■ Assigned task ■
In the listing below, print exactly the lines from the first through the one that contains "HSE06@PBE run on La2LuAlO6".
Information supplied Block Start
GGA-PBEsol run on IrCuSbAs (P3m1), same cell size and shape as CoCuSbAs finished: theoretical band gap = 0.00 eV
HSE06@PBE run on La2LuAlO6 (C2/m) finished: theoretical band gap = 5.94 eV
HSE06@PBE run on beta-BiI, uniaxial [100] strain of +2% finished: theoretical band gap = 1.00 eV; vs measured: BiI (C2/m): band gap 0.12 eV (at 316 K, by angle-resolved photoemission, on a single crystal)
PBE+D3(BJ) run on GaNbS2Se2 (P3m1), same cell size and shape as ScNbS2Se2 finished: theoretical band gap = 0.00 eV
Information supplied Block End
■ Output below ■
GGA-PBEsol run on IrCuSbAs (P3m1), same cell size and shape as CoCuSbAs finished: theoretical band gap = 0.00 eV
HSE06@PBE run on La2LuAlO6 (C2/m) finished: theoretical band gap = 5.94 eV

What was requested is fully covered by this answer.